Merrymaking sans the tears: Government seeks ‘compromise’ with New Year’s Eve fire-works-use tradition to lessen injuries

ROCKETS GALORE– Enticingly displayed on a recycled bucket, rockets on sticks better known as ‘Kwitis’ frame a firecracker vendor while tying bundles of the flying blasters at a designated fireworks zone in Santiago City, Isabela.
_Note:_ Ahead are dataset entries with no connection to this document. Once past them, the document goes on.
First-principles data

formula; case; method; remark; base-10 logarithm of the forward reaction rate (s⁻¹ per vacant site) for the gaseous reactant at 1 Torr and 100 °C; base-10 logarithm of the forward reaction rate (s⁻¹ per vacant site) for the gaseous reactant at 1 Torr and 200 °C; base-10 logarithm of the forward reaction rate (s⁻¹ per vacant site) for the gaseous reactant at 1 Torr and 300 °C; base-10 logarithm of the forward reaction rate (s⁻¹ per vacant site) for the gaseous reactant at 1 Torr and 400 °C; log10(k/s⁻¹) from the adsorbed state at 100 °C; log10(k/s⁻¹) from the adsorbed state at 200 °C
hydrogen-terminated Si(111) surface with one H atom bonded to each topmost Si; reaction Si-H* + GaMe3 → Si-GaMe2* + CH4 (ligand exchange on a hydrogen-ended surface), simulation cell of area 1.15 nm²; transition-state theory on HSE06-D3(BJ)//r²SCAN+rVV10 with a CCSD(T) cluster correction; not checked against measurements; -13.2; -10.3; -8.5; -7.1; -7.1; -3.2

## LaNiCuGa (R3m)
r²SCAN results
remark: without LO-TO splitting
top optical phonon: 231 cm-1

## K3H2F (I4/mmm)
HSE06 results
remark: without LO-TO splitting
top optical phonon: 734 cm-1

## Cu4As (I4/m), uniaxially strained by -2.4% along [110]
PBEsol results
remark: without LO-TO splitting
top optical phonon: 216 cm-1

## HfTi2C3 (P3m1)
MACE-MPA-0 (machine-learned potential) results
remark: doubtful; without LO-TO splitting
top optical phonon: 648 cm-1

## YZn2Ge (P4/mmm), (001) biaxial strain, ε = +1.6%
PBEsol results
remark: without LO-TO splitting
top optical phonon: 212 cm-1

## Sc6Ga2N (Fm-3m)
PBEsol results
remark: without LO-TO splitting
top optical phonon: 525 cm-1

## SrRuO3 (Imma)
PET-OMat-S (machine-learned potential) results
remark: without LO-TO splitting
top optical phonon: 620 cm-1

## MgCdZn4Te6 (P3m1)
PBEsol results
remark: without LO-TO splitting
top optical phonon: 283 cm-1

## Ba2HfZrO6 (Fm-3m), (001) biaxial strain, ε_∥ = -3%, ε_⊥ = 0
BEEF-vdW results
remark: without LO-TO splitting
top optical phonon: 862 cm-1

## Y2C electride (R-3m), -1.6% biaxial strain in the (0001) plane
LDA results
remark: without LO-TO splitting
top optical phonon: 425 cm-1

## RbIn4I5 (I4/m), (001) biaxial strain, ε = +2.25%
HSE06 results
remark: without LO-TO splitting
top optical phonon: 100 cm-1

## BaSi2 (P4332), -1% biaxial strain in the (111) plane
r²SCAN results
remark: without LO-TO splitting
top optical phonon: 366 cm-1
lab value: BaSi2 (orthorhombic, Pnma): highest zone-centre phonon 486 cm⁻¹ (film, Raman microscopy)

## LiTiRhSn (F-43m)
PET-OMAD-S (machine-learned potential) results
remark: without LO-TO splitting
top optical phonon: 403 cm-1

## Ga4AlBN6 (R3), -1% uniaxial strain along [0001]
r²SCAN results
remark: without LO-TO splitting
top optical phonon: 813 cm-1

## HfRuNiAl (F-43m)
optB86b-vdW results
remark: without LO-TO splitting
top optical phonon: 281 cm-1

## PbS (P21/m), at 3 GPa
HSE06 results
remark: without LO-TO splitting
top optical phonon: 272 cm-1
lab value: PbS (Fm-3m) at ambient pressure: highest zone-centre phonon 65 cm⁻¹ (at 300 K)

## CsWBr6 (R-3m), (0001) biaxial strain, ε = +3%
LDA results
remark: without LO-TO splitting
top optical phonon: 241 cm-1

## NiAs-type IrSb, uniaxially strained by +3.6% along [1-100]
MACE-MPA-0 (machine-learned potential) results
remark: without LO-TO splitting
top optical phonon: 166 cm-1

## CsH2N (P1)
r²SCAN results
remark: without LO-TO splitting
top optical phonon: 3430 cm-1

## GaSiCN (P3m1)
PBEsol results
remark: without LO-TO splitting
top optical phonon: 776 cm-1

## cubic double perovskite Sr2AlNbO6, (110) biaxial strain, ε_∥ = +1%, ε_⊥ = 0
PBEsol results
remark: without LO-TO splitting
top optical phonon: 816 cm-1

## CaCrMnP2 (I-4m2)
MACE-MPA-0 (machine-learned potential) results
remark: doubtful: it relaxed to a cell whose proportions differ from the given one's by over 8%; without LO-TO splitting
top optical phonon: 308 cm-1

## MnCo (Pm-3m), (110) biaxial strain, ε = +1.2%
MEAM (force field) results
remark: without LO-TO splitting
top optical phonon: 232 cm-1

## CaAgZnSi2 (I-4m2), (001) biaxial strain, ε = +1.5%
r²SCAN results
remark: without LO-TO splitting
top optical phonon: 458 cm-1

Simulation summary

Crystal, Space group, Theory, Result
ZnHg2PbTe4, P-4m2, PBEsol, formation energy per atom -0.16 eV atom⁻¹
Ta2Pt9Ni, P4/mmm, PBEsol, mean atomic volume 15.0 Å3/atom
ZrGa2F8, C2/m, HSE06, average distance from the Zr site to its 6 nearest neighbors 2.017 Å
Cd3BeSeTe3, Amm2, TASK, electron effective mass 0.17 m0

Oblivious of the risks, many still welcome the New Year with varieties of pyrotechnics. (Ceasar M. Perante/

By Rene Acosta/ – The Philippine National Police (PNP) has vowed strict fireworks regulation and control during the New Year’s Eve and New Year’s Day revelry, with PNP chief Director General Oscar Albayalde’s order to all police commanders to strictly enforce Executive Order (EO) 28, which prohibits the use of certain types of firecrackers.

As the PNP stepped up its preparations, Albayalde also asked the public to observe President Duterte’s order, the main purpose of which was to minimize, if not totally stop, injuries related to firecracker use, no matter if there are still incidents of injuries reported by the media days ahead of New Year’s Eve.

The President issued EO 28 in June last year to regulate the use of firecrackers and pyrotechnic devices and limited it only to community fireworks as a stop-gap measure to reverse the growing number of injuries arising from their use.

What to follow

EO 28 also mandated the PNP to cancel, revoke and confiscate the inventory or stocks of those found in violation of existing laws, rules and regulations, and called for the strict enforcement of the prohibition on the sale of firecrackers and pyrotechnic devices to Filipinos below 18 years old.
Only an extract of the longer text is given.